Tsipras' closest advisors bring with them Greece's latest bid to end five months of standoff with the EU and IMF, who are demanding tough reforms in exchange for giving Athens 7.2 billion euros ($8.1 billion) still remaining in its international rescue package. "If we arrive at a viable accord, even if it is a difficult compromise, we will take up the challenge because our only criteria is to get out of the crisis," Tsipras was quoted as telling Greek officials Friday in a government statement.
"The decisions and how we handle them belong to us completely, despite their difficulty," Tsipras said, in the clearest sign yet that major concessions by Athens may be on their way. Whatever needs to be done "needs to be done quickly", deputy finance minister Dimitris Mardas told Skai TV in Athens, who predicted that there would be a deal.
European sources said the delegation would sit down with top officials from the EU commission, the ECB as well as the IMF, the three institutions formerly known as the troika, which became an object of hate for many Greeks hardest hit by the crisis.
The urgency increased exponentially on Friday when Europe's top economic officials said they had for the first time ever discussed the prospects of Athens defaulting on its debts.
"In discussions, a default was mentioned as one of the scenarios that can happen when everything goes wrong," a eurozone official told AFP on condition of anonymity after talks in Bratislava Friday.
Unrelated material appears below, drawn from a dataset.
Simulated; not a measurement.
{"material": "amorphous SiO₂/largely crystalline HfO₂ with an oxide layer of 75% Sc and 25% Al", "family": "dipole layers between amorphous silica and largely crystalline hafnia", "design": {"dopant": "Sc", "codopant": "Al", "share": 25}, "added_cations_1e14_per_cm2": {"Al": 1.81, "Sc": 5.44}, "method": "Learned potentials made this structure. NEP89 quenched the two films, and PET-MAD relaxed them, and then, with every mass set to 25 u, melted the middle of the stack at 5000 K, held it at 3200 K for 4.5 ps, cooled it to 1400 K in 9 ps and then to 100 K, and relaxed it. r²SCAN at 500 eV (PAW, Γ point, dipole correction) then relaxed it for up to 12 steps, towards 0.12 eV/Å. Atoms tagged 0 stayed where the potentials put them, and those tagged 2 moved as one body. The undoped stacks' and crystalline oxides' values were calculated beforehand in the DFT code, with the same PAW files. A threshold shift is the vacuum step of a blank, which is the same stack with a layer of HfO₂, less this stack's.", "check_against_measurements": "This method missed its check: for six elements, differences between mean shifts were 0.32 V off, where 0.25 was allowed and predicting no change gives 0.44. That supports a large change's direction, and not its size. The other quantities are unchecked. Measured with Al alone, in other stacks: +40 mV for each 10¹⁴/cm² (Suarez-Segovia et al., IEEE Electron Device Letters), and +0.12 V for 0.56 nm of its oxide (Zheng et al., IEEE Transactions on Electron Devices, 2022). Measured with Sc alone, in other stacks: −0.05 V for a whole film of its oxide, with fixed charge taken out (Adachi et al., ECS Transactions 11(4), 157, 2007).", "limits": "There is no silicon channel, gate metal or fixed charge, and the layer was put at the interface by hand. The potentials have no explicit long-range electrostatics. PET-MAD's energies favour large dipoles more than r²SCAN's do, so it probably exaggerates differences between layers. The slab's free faces can set its gap. The melt's height is fixed by an assumed volume for each oxide, which the added thickness mostly repeats.", "note": "This is one small glass. Its step scatters from glass to glass by 0.6 to 1.2 V, depending on the layer, so only the mean of many is a prediction. A state's shares are as the DFT code divides it among the atoms, and another division would give other shares.", "zero_of_the_shifts": "The blank only adds HfO₂ to HfO₂, which should shift nothing, yet its vacuum step lies 0.26 ± 0.05 V from that of the stack with no layer, for an unknown cause. So the zero of these shifts is unsure by about that much, and those from the blank were mostly more negative than the measured ones. This layer's mean shift is negative from the blank and positive from the stack with no layer, so the calculation doesn't show which way it moves a threshold.", "threshold_shift_of_all_cells_V": {"mean": -0.063, "standard_error": 0.067, "cells": 127, "mean_from_the_stack_with_no_layer": 0.198}, "r2SCAN": {"vacuum_step_hafnia_less_silica_eV": -1.184, "slab_gap_eV": 3.838, "highest_filled_state_shares": {"O": 0.95, "Si": 0.01, "Hf": 0.03, "Sc": 0.01, "Al": 0.0}, "lowest_empty_state_shares": {"O": 0.37, "Si": 0.0, "Hf": 0.5, "Sc": 0.13, "Al": 0.0}, "threshold_shift_V": 0.41, "largest_force_left_eV_per_angstrom": 0.063, "dopants": {"Al": {"effective_coordination_number": 3.99, "oxygen_bond_angstrom": 1.745, "share_of_its_oxygens_on_Si": 0.12, "share_of_its_oxygens_on_Hf": 0.88}, "Sc": {"effective_coordination_number": 4.73, "oxygen_bond_angstrom": 2.069, "share_of_its_oxygens_on_Si": 0.39, "share_of_its_oxygens_on_Hf": 0.65}}, "Si_O_Si_bridges": 42, "oxygens_on_one_Si": 12, "O_O_bonds": 0}, "structure_from_the_learned_potentials": {"cell_angstrom": [10.5, 10.5, 29.0], "elements": "O O O O O O Si O O O O Si O Si O O O O O O Si Si O O O Si O O Si Si O O Si O O O Si Si O O O Si O Si O Si O O O O O Si Si Si O O Si Si O Si O Si O Si O O O Si O O O Si O O O Hf O O O Hf Hf Hf O O O Hf Hf O O O O O O O O O O O Hf O O Hf O Hf O Hf O O Hf Hf O O Hf O O Hf Hf Hf O O O O O Hf Hf Hf O O O O O O Hf O O O Hf Hf O O Hf Hf O O O Sc O O O Sc O Sc Al O Sc O O O O Sc Sc Al O O", "tags": "10001101011011010100010001101011110100110100101110011000110110110010001012112222121121221212222111111221211221212112211222212111121221121112221211111111111111111111", "positions_angstrom": [[0.779, 7.566, 14.241], [0.661, 9.747, 8.327], [6.392, 0.08, 6.062], [7.056, 6.276, 7.952], [9.13, 1.091, 11.966], [6.58, 4.481, 9.843], [3.548, 4.322, 8.574], [7.562, 0.906, 16.007], [1.014, 5.761, 5.704], [9.048, 8.745, 15.163], [4.715, 0.062, 15.835], [2.032, 4.522, 6.003], [3.451, 6.994, 11.818], [6.494, 9.314, 10.102], [0.21, 8.219, 6.209], [8.566, 2.051, 9.595], [8.786, 9.761, 7.052], [3.436, 5.41, 9.75], [6.623, 9.384, 8.476], [3.448, 2.837, 9.221], [7.683, 5.137, 8.883], [3.613, 8.605, 11.388], [4.848, 4.446, 7.605], [6.923, 8.059, 6.127], [3.56, 4.6, 5.351], [10.427, 5.764, 9.624], [5.195, 4.687, 12.171], [0.083, 6.417, 8.116], [1.675, 9.968, 9.569], [8.781, 2.547, 8.076], [7.445, 8.088, 10.613], [2.085, 4.741, 12.022], [8.851, 1.863, 16.236], [2.346, 8.74, 10.368], [0.452, 0.403, 5.949], [10.25, 4.196, 13.184], [10.4, 6.648, 6.505], [6.131, 1.59, 6.63], [0.139, 4.249, 10.332], [9.033, 7.683, 12.621], [1.228, 3.154, 5.554], [0.686, 3.899, 11.861], [7.602, 1.926, 7.189], [0.953, 1.858, 6.515], [1.093, 6.539, 10.455], [5.069, 4.354, 5.998], [8.819, 5.898, 9.806], [4.975, 9.002, 10.611], [7.196, 2.833, 11.75], [2.431, 1.623, 7.125], [10.278, 2.245, 7.569], [0.246, 0.879, 11.965], [7.921, 1.545, 10.994], [3.51, 1.493, 8.317], [5.62, 2.829, 5.678], [5.017, 1.381, 7.783], [7.592, 7.223, 11.996], [6.556, 4.336, 11.465], [8.871, 6.285, 6.019], [2.523, 5.92, 10.992], [0.716, 0.269, 10.561], [7.275, 6.494, 6.36], [7.686, 5.466, 12.064], [9.616, 7.643, 14.155], [2.263, 4.556, 7.615], [8.531, 4.134, 7.944], [6.942, 0.276, 10.715], [10.399, 9.663, 6.882], [6.222, 5.468, 5.605], [3.064, 0.186, 9.126], [8.97, 6.285, 14.802], [7.186, 9.444, 6.941], [6.606, 8.924, 17.555], [4.049, 10.241, 23.636], [7.659, 9.118, 19.83], [9.644, 8.369, 19.467], [9.286, 2.594, 21.635], [7.546, 7.801, 23.591], [7.551, 10.244, 23.639], [5.797, 3.842, 23.219], [5.756, 7.775, 19.373], [7.548, 1.184, 22.114], [0.839, 3.855, 19.172], [5.978, 7.485, 15.358], [4.047, 2.548, 23.586], [1.935, 9.264, 14.172], [4.052, 6.428, 22.113], [9.298, 0.064, 21.825], [3.98, 1.319, 20.066], [4.046, 4.992, 23.644], [0.498, 1.398, 19.928], [2.292, 2.588, 21.634], [0.552, 4.988, 23.649], [9.294, 7.842, 21.633], [5.8, 0.065, 21.822], [9.417, 9.907, 18.034], [4.929, 2.728, 16.17], [6.24, 7.44, 12.792], [0.256, 5.545, 18.184], [7.241, 6.444, 19.866], [4.099, 6.75, 20.087], [5.801, 9.093, 23.211], [5.794, 2.592, 21.631], [4.766, 8.5, 16.506], [7.547, 4.993, 23.648], [9.515, 2.725, 19.585], [3.905, 3.698, 19.105], [0.542, 2.546, 23.589], [9.296, 3.843, 23.223], [3.17, 1.551, 16.006], [5.8, 5.312, 21.829], [5.185, 6.648, 17.716], [7.548, 6.432, 22.119], [2.204, 1.623, 17.733], [3.34, 9.392, 12.766], [2.302, 9.09, 23.212], [0.552, 6.426, 22.116], [5.526, 2.564, 19.51], [3.889, 5.425, 15.382], [2.308, 7.837, 21.627], [7.541, 2.55, 23.592], [4.056, 7.799, 23.584], [9.3, 5.316, 21.837], [2.392, 2.559, 19.524], [4.048, 1.179, 22.111], [7.597, 0.067, 18.483], [0.556, 6.726, 19.952], [7.615, 1.565, 20.015], [9.052, 4.58, 18.97], [0.557, 7.796, 23.583], [3.153, 8.026, 15.366], [2.3, 5.31, 21.826], [9.299, 9.095, 23.217], [6.374, 4.796, 14.663], [1.984, 6.654, 17.74], [0.55, 10.237, 23.642], [2.483, 7.767, 19.374], [5.541, 4.898, 16.525], [9.391, 7.126, 17.95], [2.296, 0.062, 21.823], [0.547, 1.178, 22.116], [2.298, 3.842, 23.219], [7.44, 5.675, 16.892], [5.801, 7.841, 21.627], [1.969, 10.334, 15.872], [0.447, 3.299, 15.005], [2.228, 2.62, 14.755], [10.385, 1.432, 16.002], [0.675, 10.457, 13.197], [5.121, 6.074, 13.671], [0.983, 2.324, 12.002], [2.182, 6.288, 15.74], [7.535, 5.291, 18.581], [4.004, 8.822, 18.512], [7.816, 7.567, 16.259], [5.879, 1.134, 18.111], [8.78, 1.998, 17.868], [0.706, 4.865, 16.275], [6.362, 3.995, 18.364], [0.762, 0.124, 17.537], [8.262, 4.656, 14.042], [5.898, 1.265, 16.351], [8.784, 3.213, 15.351], [1.043, 9.192, 19.077]]}, "structure_after_r2SCAN": {"cell_angstrom": [10.5, 10.5, 29.0], "elements": "O O O O O O Si O O O O Si O Si O O O O O O Si Si O O O Si O O Si Si O O Si O O O Si Si O O O Si O Si O Si O O O O O Si Si Si O O Si Si O Si O Si O Si O O O Si O O O Si O O O Hf O O O Hf Hf Hf O O O Hf Hf O O O O O O O O O O O Hf O O Hf O Hf O Hf O O Hf Hf O O Hf O O Hf Hf Hf O O O O O Hf Hf Hf O O O O O O Hf O O O Hf Hf O O Hf Hf O O O Sc O O O Sc O Sc Al O Sc O O O O Sc Sc Al O O", "tags": "10001101011011010100010001101011110100110100101110011000110110110010001012112222121121221212222111111221211221212112211222212111121221121112221211111111111111111111", "positions_angstrom": [[0.797, 7.541, 14.119], [0.661, 9.747, 8.327], [6.392, 0.08, 6.062], [7.056, 6.276, 7.952], [9.122, 1.098, 11.956], [6.57, 4.459, 9.81], [3.548, 4.322, 8.574], [7.564, 0.882, 15.852], [1.014, 5.761, 5.704], [9.065, 8.747, 15.004], [4.725, 0.057, 15.683], [2.032, 4.522, 6.003], [3.436, 6.998, 11.811], [6.501, 9.297, 10.091], [0.21, 8.219, 6.209], [8.562, 2.041, 9.59], [8.786, 9.761, 7.052], [3.432, 5.43, 9.732], [6.623, 9.384, 8.476], [3.448, 2.837, 9.221], [7.683, 5.137, 8.883], [3.615, 8.601, 11.342], [4.848, 4.446, 7.605], [6.923, 8.059, 6.127], [3.56, 4.6, 5.351], [10.428, 5.759, 9.612], [5.152, 4.673, 12.101], [0.083, 6.417, 8.116], [1.68, 9.956, 9.558], [8.781, 2.547, 8.076], [7.467, 8.07, 10.545], [2.089, 4.72, 11.989], [8.859, 1.824, 16.088], [2.358, 8.701, 10.307], [0.452, 0.403, 5.949], [10.231, 4.205, 13.093], [10.4, 6.648, 6.505], [6.131, 1.59, 6.63], [0.167, 4.23, 10.264], [9.065, 7.604, 12.506], [1.228, 3.154, 5.554], [0.688, 3.886, 11.802], [7.602, 1.926, 7.189], [0.953, 1.858, 6.515], [1.075, 6.533, 10.47], [5.069, 4.354, 5.998], [8.82, 5.889, 9.813], [4.981, 8.968, 10.571], [7.152, 2.8, 11.723], [2.431, 1.623, 7.125], [10.278, 2.245, 7.569], [0.234, 0.871, 11.944], [7.908, 1.528, 10.982], [3.51, 1.493, 8.317], [5.62, 2.829, 5.678], [5.017, 1.381, 7.783], [7.604, 7.175, 11.908], [6.522, 4.301, 11.429], [8.871, 6.285, 6.019], [2.517, 5.917, 10.98], [0.716, 0.236, 10.558], [7.275, 6.494, 6.36], [7.66, 5.422, 12.016], [9.64, 7.615, 14.039], [2.263, 4.556, 7.615], [8.531, 4.134, 7.944], [6.94, 0.251, 10.717], [10.399, 9.663, 6.882], [6.222, 5.468, 5.605], [3.064, 0.186, 9.126], [8.997, 6.284, 14.73], [7.186, 9.444, 6.941], [6.607, 8.917, 17.423], [4.059, 10.258, 23.469], [7.672, 9.133, 19.694], [9.642, 8.36, 19.304], [9.295, 2.612, 21.468], [7.555, 7.818, 23.424], [7.561, 10.261, 23.472], [5.806, 3.859, 23.052], [5.76, 7.777, 19.213], [7.558, 1.201, 21.947], [0.854, 3.879, 19.055], [5.995, 7.51, 15.218], [4.057, 2.565, 23.419], [1.938, 9.247, 14.091], [4.061, 6.445, 21.946], [9.308, 0.081, 21.658], [3.987, 1.342, 19.901], [4.056, 5.008, 23.477], [0.512, 1.402, 19.745], [2.301, 2.605, 21.467], [0.561, 5.005, 23.482], [9.303, 7.859, 21.466], [5.81, 0.082, 21.655], [9.417, 9.876, 17.866], [4.93, 2.72, 16.046], [6.253, 7.421, 12.689], [0.274, 5.543, 18.036], [7.259, 6.457, 19.697], [4.102, 6.761, 19.925], [5.811, 9.11, 23.044], [5.804, 2.609, 21.464], [4.772, 8.51, 16.352], [7.556, 5.01, 23.481], [9.525, 2.73, 19.423], [3.93, 3.689, 18.856], [0.551, 2.563, 23.422], [9.305, 3.86, 23.056], [3.18, 1.54, 15.864], [5.81, 5.33, 21.662], [5.173, 6.655, 17.56], [7.558, 6.448, 21.952], [2.195, 1.671, 17.568], [3.333, 9.437, 12.686], [2.312, 9.107, 23.044], [0.562, 6.442, 21.949], [5.549, 2.554, 19.334], [3.892, 5.411, 15.274], [2.317, 7.854, 21.46], [7.551, 2.567, 23.424], [4.065, 7.816, 23.417], [9.31, 5.333, 21.669], [2.413, 2.592, 19.353], [4.058, 1.196, 21.944], [7.611, 0.06, 18.332], [0.567, 6.732, 19.794], [7.623, 1.575, 19.855], [9.07, 4.572, 18.792], [0.567, 7.813, 23.416], [3.18, 7.989, 15.201], [2.31, 5.327, 21.659], [9.309, 9.112, 23.049], [6.364, 4.797, 14.559], [1.977, 6.68, 17.575], [0.559, 10.254, 23.475], [2.49, 7.779, 19.209], [5.531, 4.886, 16.422], [9.386, 7.109, 17.801], [2.306, 0.079, 21.656], [0.557, 1.195, 21.949], [2.307, 3.859, 23.052], [7.424, 5.688, 16.742], [5.811, 7.858, 21.46], [1.992, 10.297, 15.803], [0.453, 3.267, 14.883], [2.232, 2.596, 14.618], [10.391, 1.397, 15.847], [0.65, 10.446, 13.176], [5.112, 6.079, 13.588], [0.976, 2.313, 11.969], [2.18, 6.265, 15.591], [7.568, 5.305, 18.418], [4.004, 8.836, 18.358], [7.832, 7.584, 16.13], [5.893, 1.125, 17.948], [8.807, 1.962, 17.719], [0.734, 4.833, 16.148], [6.404, 4.002, 18.246], [0.768, 0.15, 17.444], [8.259, 4.659, 13.981], [5.903, 1.261, 16.19], [8.792, 3.196, 15.244], [1.042, 9.196, 18.934]]}, "run_times": ["melt and quench of 2 cells with the learned potential PET-MAD, 64 runs (164 atoms): 2,057 to 5,938 s each on 4 vCPUs (AMD EPYC, Intel Xeon).", "r²SCAN relaxation, 128 runs (164 atoms): 103 to 852 s each on 16 vCPUs (AMD EPYC, Intel Xeon).", "HSE06 single point, 4 runs (164 atoms): 403 to 654 s each on 16 vCPUs (AMD EPYC)."]}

The bombshell came a day after the International Monetary Fund, Greece's most hardline creditor, pulled its technical team from Brussels because it was dissatisfied with the state of the negotiations.
The Athens stock market crashed 6 percent when news of the contingency plans emerged, and fears are high that markets could tumble further Monday without signs of progress over the weekend. The long-running saga over Greece's refusal to agree on reforms demanded by its creditors is set to reach a climax at a meeting of eurozone finance ministers in Luxembourg on Thursday.
A deal to unlock the last payout of Greece's international bailout is needed by then to give national parliaments time to approve it before the bailout expires on June 30. Also on June 30, Greece faces a huge 1.6 billion euro payment to the IMF and a further 3.4 billion euros to the European Central Bank on July 20. Talk of a plan B if Athens should miss payments has been a huge taboo among Greece's eurozone partners and the switching of gears is the first real sign that they are willing to walk away from the table.
No specifics are known on what such a plan would look like, but on the Greek side Athens would see the introduction of capital controls, closure of the banks, and the government issuing IOUs to keep the public sector financially afloat. Asked if he thought the Europeans were bluffing, Greek Finance Minister Yanis Varoufakis said: "I hope they are." "I don't believe that any sensible European bureaucrat or politician will go down that road (of a Greek default)," the outspoken Varoufakis added, speaking to BBC radio in London.
These drastic measures would also pave the way for an exit by Greece from the euro, but officials are for now ruling out that possibility. All efforts are on a "resolution of the Greek crisis" within the current programme, a German finance ministry spokesman said on Saturday. However, Lithuania's Finance Minister Rimantas Sadzius warned: "We have to evaluate all the possibilities but I hope that the Greek government will grasp the seriousness of the situation.